**Assigned task**
Working from the records below, repeat exactly the lines starting at the line that contains "Q: What does DFT (r2SCAN) give for Ti3TaIn2C2" and ending at the line that contains "spin polarization near", inclusive.
Stored data START
- CeCu2Si2(100) [I4/mmm], 8.1 Å slab: HISS calculated band gap E$_g$ 0.00 eV; vs experimental value: bulk CeCu2Si2 (I4/mmm): band gap 0 eV (a metal, no gap)
- AgSn [I4/m]: HSE06 calculated band gap E$_g$ 0.00 eV
- LiBaGaP$_2$ [C2/m], (100) face, slab thickness = 10.8 Å: HSE06 calculated band gap E$_g$ 1.21 eV
- BiSb$_5$SeTe$_8$ [Cm]: HSEsol calculated band gap E$_g$ 0.52 eV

Simulation summary

Formula & Case & Theory & Remark & Lower bound on the orders of magnitude by which uptake is faster on Mo(110) than on AlN at 250 °C & Lower bound on the orders of magnitude by which uptake is faster on Mo(110) than on AlN at 400 °C & Lower bound on the orders of magnitude by which uptake is faster on Mo(110) than on AlN at 550 °C & Upper limit of the log10 uptake-rate ratio Mo(110)/AlN at 250 °C & Upper limit of the log10 uptake-rate ratio Mo(110)/AlN at 400 °C & Upper limit of the log10 uptake-rate ratio Mo(110)/AlN at 550 °C \\
\hline
clean Mo(110) vs. AlN(0001) with 75% of the top-layer Al atoms capped by NH$_{2}$ and the other 25% by NH$_{3}$ & initial uptake of MoO2Cl2 after the inhibitor butanal (100 Pa; a full layer wherever it stays), precursor partial pressure 10 Pa & transition-state theory on r²SCAN+rVV10 (no better than guessing on published processes) & this method missed its lab check on sticking probabilities; first steps on ideal surfaces, not a film's selectivity; the limits are for a further step that takes 1 s or no time; this approach missed its lab check on selectivity; uptake on AlN is rough; uptake on Mo(110) is rough & -8.7 & -6.5 & -5.1 & -5.4 & -4.0 & -3.0 \\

Within r2SCAN + harmonic transition-state theory, O migration by the interstitial mechanism in TiSi (Pnma) (in the fastest direction, along [010], under 1 bar each of H2O and H2, as if the solution stayed dilute and no compound formed) (remark: not checked against measurements) is found to have a log10 of the permeability in atoms/(m s) (100 °C) of -2.4, a log10 of the permeability in atoms/(m s) (400 °C) of 7.6 and a log10 of the permeability in atoms/(m s) (800 °C) of 12.4. Cl migration by the interstitial mechanism in NiAl (Pm-3m) (under 1 bar each of HCl and H2, as if the solution stayed dilute and no compound formed) was studied in r2SCAN + harmonic transition-state theory (remark: not checked against measurements; the small cell strains the interstitial, raising its energy; the small cell strains the saddle, raising its energy), where its log10 of the permeability in atoms/(m s) (100 °C) equals -77.5, its log10 of the permeability in atoms/(m s) (400 °C) equals -35.2 and its log10 of the permeability in atoms/(m s) (800 °C) equals -15.5.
First-principles data

1. wurtzite CoO(0001) with 5.7 bridging OH per nm² (a model of cobalt's native oxide), reaction HfCl4 → HfCl3* + Cl* at a full inhibitor layer of acetylacetone (enol) (bound by Hacac + OH* → C5H7O2* + H2O; 2.8 per nm²), less one molecule per cell,, 1.40 nm² cell: r2SCAN+rVV10 (remark: an unconfirmed saddle) reacting Cl-Co distance at the transition state 2.31 Å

Computed values

Crystal; Symmetry; Case; Functional; a [Å]; Unit-cell edge length c [Å]; Density [g/cc]; Mean nearest-neighbor separation [Å]; Minimum distance from Zr to its nearest neighbors [Å]; d_max from Zr to its first coordination shell [Å]
ZrNi₄As₂; #136; (001)-plane biaxial strain: -1%; GGA-PBEsol; 6.922; 3.756; 8.781; 2.385; 2.771; 3.112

HI* + F* → HF* + I* on Ru(0001) / RPBE//rev-vdW-DF2 (remark: a lower minimum lies just before the saddle; the top lies below the separated reactants or products) / activation barrier from the separately adsorbed reactants -0.08 eV
the reaction cyclo[CCHCHCHCHCH]* + O* → cyclo[CCCHCHCHCH]* + OH* on Mo(110) / RPBE//rev-vdW-DF2 / activation barrier from the separately adsorbed reactants 1.62 eV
First-principles data

[LAK] C3Ge7Si2 [#156]: average volume per atom = 17.2 A^3/atom
[EAM (force field)] Co12TaTi3 [#71], at a pressure of 4.5 GPa (remark: doubtful: it relaxed to a cell whose proportions differ from the given one's by over 8%): average volume per atom = 12.2 A^3/atom
[rVV10] C4H10N12O8 [C2/c], at 3 GPa: average volume per atom = 8.8 A^3/atom; vs expt.: C4H10N12O8 (C2/c) at ambient pressure: volume 10.27 Å³/atom (296 K, diffraction)
[PET-OMAD-S (machine-learned potential)] ordered Ba0.25Sr0.75O2 [#69], -3% strain applied along the [001] axis: average volume per atom = 15.3 A^3/atom
[TM] B12Zr [#225]: average volume per atom = 7.6 A^3/atom; vs expt.: volume 7.82 Å³/atom (293 K, diffraction)
[TM] MgZrPd2 [P4/mmm]: average volume per atom = 16.9 A^3/atom
[DFT (r2SCAN)] alpha-TeVO4 [P21/c], +1% biaxial strain in the (100) plane: average volume per atom = 12.9 A^3/atom; vs expt.: unstrained TeVO4 (P21/c): volume 13.41 Å³/atom (diffraction)
[hybrid DFT (HSE06)] C5Ti2WZr2 [#166]: average volume per atom = 11.1 A^3/atom
[PET-OMAD-S (machine-learned potential)] KAsNb2O6 [Amm2], at 6 GPa: average volume per atom = 12.6 A^3/atom
[MACE-MPA-0+D3(BJ) (machine-learned potential)] Lu3NbO7 [Pnma]: average volume per atom = 12.7 A^3/atom
[DFT (PBEsol)] Ag2CdSiSe4 [Pmn21]: average volume per atom = 24.9 A^3/atom
[DFT (r2SCAN)] PtSn4-type IrSn4: average volume per atom = 23.2 A^3/atom; vs expt.: IrSn4 (I41/acd): volume 22.66 Å³/atom (diffraction)
[rev-vdW-DF2] ReTe2 [#187]: average volume per atom = 27.1 A^3/atom
[PET-OMAD-S (machine-learned potential)] BaPt4Y [#216]: average volume per atom = 19.4 A^3/atom
[DFT (PBEsol)] Cl6NaZr2 [#162]: average volume per atom = 24.4 A^3/atom
[MACE-MPA-0 (machine-learned potential)] Ni2Pd3Rh4 [#71]: average volume per atom = 14.0 A^3/atom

Simulation summary

Q: What does DFT (r2SCAN) give for Ti3TaIn2C2 (P3m1)?
A: The volume is 15.1 Å³ per atom.

Q: What does DFT (PBEsol) give for Hf2GaC (R-3m) (-0.75% uniaxial strain along [11-20])?
A: The volume is 15.8 Å³ per atom.

Q: What does DFT (r2SCAN) give for ordered Mn2Ga0.5Al0.5 (Cmmm, no. 65) (-2.4% biaxial strain in the (001) plane)?
A: The volume is 11.0 Å³ per atom.

Task: estimate the PET-MAD-S 1.6 (machine-learned potential) result for SrZn2P2 (P-3m1, no. 164) (at 6 GPa).
Answer: volume 18.9 Å³ per atom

Simulation summary

## Au2Sn (001) surface (space group I4/mmm), 12.7 Å thick
r2SCAN+SOC results
remark: doubtful: it includes the strain energy of another functional's geometry
E_surf: 1.0 J/m2

## K2SrZn2S4 (space group C2/m), (010) surface, 6.0 Å film
DFT (r2SCAN) results
CBM depth below vacuum: 0.7 eV

## ReGa3 (space group P42/mnm)
DFT (r2SCAN) results
remark: doubtful: it includes the strain energy of another functional's geometry
heat of formation: -0.1 eV per atom

## Hf2CrIn (110) surface (space group P4/mmm), 11.5 Å thick
DFT (r2SCAN) results
remark: doubtful: the cells may be in different spin or electronic states, so their differences needn't come from the stated change
E_surf: 1.6 J/m2

## V3CoNi2Si3 (space group P3m1), gallium on the silicon site (site 2 of 3), 1-in-12 replacement
DFT (r2SCAN) results
remark: doubtful
density of electronic states g(E) within roughly 0.4 eV on either side of the Fermi level: 0.597 states/eV per atom
spin polarization near the Fermi level: 5.60 %
net spin magnetic moment per cell: 7.307 μB
maximum site-projected spin moment: 1.265 μB

## ordered Ta0.5Nb1.5C (100) surface (space group Pmn21), 7.7 Å thick
DFT-PBEsol results
density of electronic states g(E) within roughly 0.2 eV on either side of the Fermi level: 0.690 states/eV per atom

## Z-phase NbCrN
r2SCAN+SOC results
density of electronic states g(E) within roughly 0.4 eV on either side of the Fermi level: 0.367 states/eV per atom

## CeY2Cd9 (space group Immm)
PET-OMat-S (machine-learned potential) results
average volume per atom: 24 Å^3/atom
Stored data END
**Written response**
Q: What does DFT (r2SCAN) give for Ti3TaIn2C2 (P3m1)?
A: The volume is 15.1 Å³ per atom.

Q: What does DFT (PBEsol) give for Hf2GaC (R-3m) (-0.75% uniaxial strain along [11-20])?
A: The volume is 15.8 Å³ per atom.

Q: What does DFT (r2SCAN) give for ordered Mn2Ga0.5Al0.5 (Cmmm, no. 65) (-2.4% biaxial strain in the (001) plane)?
A: The volume is 11.0 Å³ per atom.

Task: estimate the PET-MAD-S 1.6 (machine-learned potential) result for SrZn2P2 (P-3m1, no. 164) (at 6 GPa).
Answer: volume 18.9 Å³ per atom

Simulation summary

## Au2Sn (001) surface (space group I4/mmm), 12.7 Å thick
r2SCAN+SOC results
remark: doubtful: it includes the strain energy of another functional's geometry
E_surf: 1.0 J/m2

## K2SrZn2S4 (space group C2/m), (010) surface, 6.0 Å film
DFT (r2SCAN) results
CBM depth below vacuum: 0.7 eV

## ReGa3 (space group P42/mnm)
DFT (r2SCAN) results
remark: doubtful: it includes the strain energy of another functional's geometry
heat of formation: -0.1 eV per atom

## Hf2CrIn (110) surface (space group P4/mmm), 11.5 Å thick
DFT (r2SCAN) results
remark: doubtful: the cells may be in different spin or electronic states, so their differences needn't come from the stated change
E_surf: 1.6 J/m2

## V3CoNi2Si3 (space group P3m1), gallium on the silicon site (site 2 of 3), 1-in-12 replacement
DFT (r2SCAN) results
remark: doubtful
density of electronic states g(E) within roughly 0.4 eV on either side of the Fermi level: 0.597 states/eV per atom
spin polarization near the Fermi level: 5.60 %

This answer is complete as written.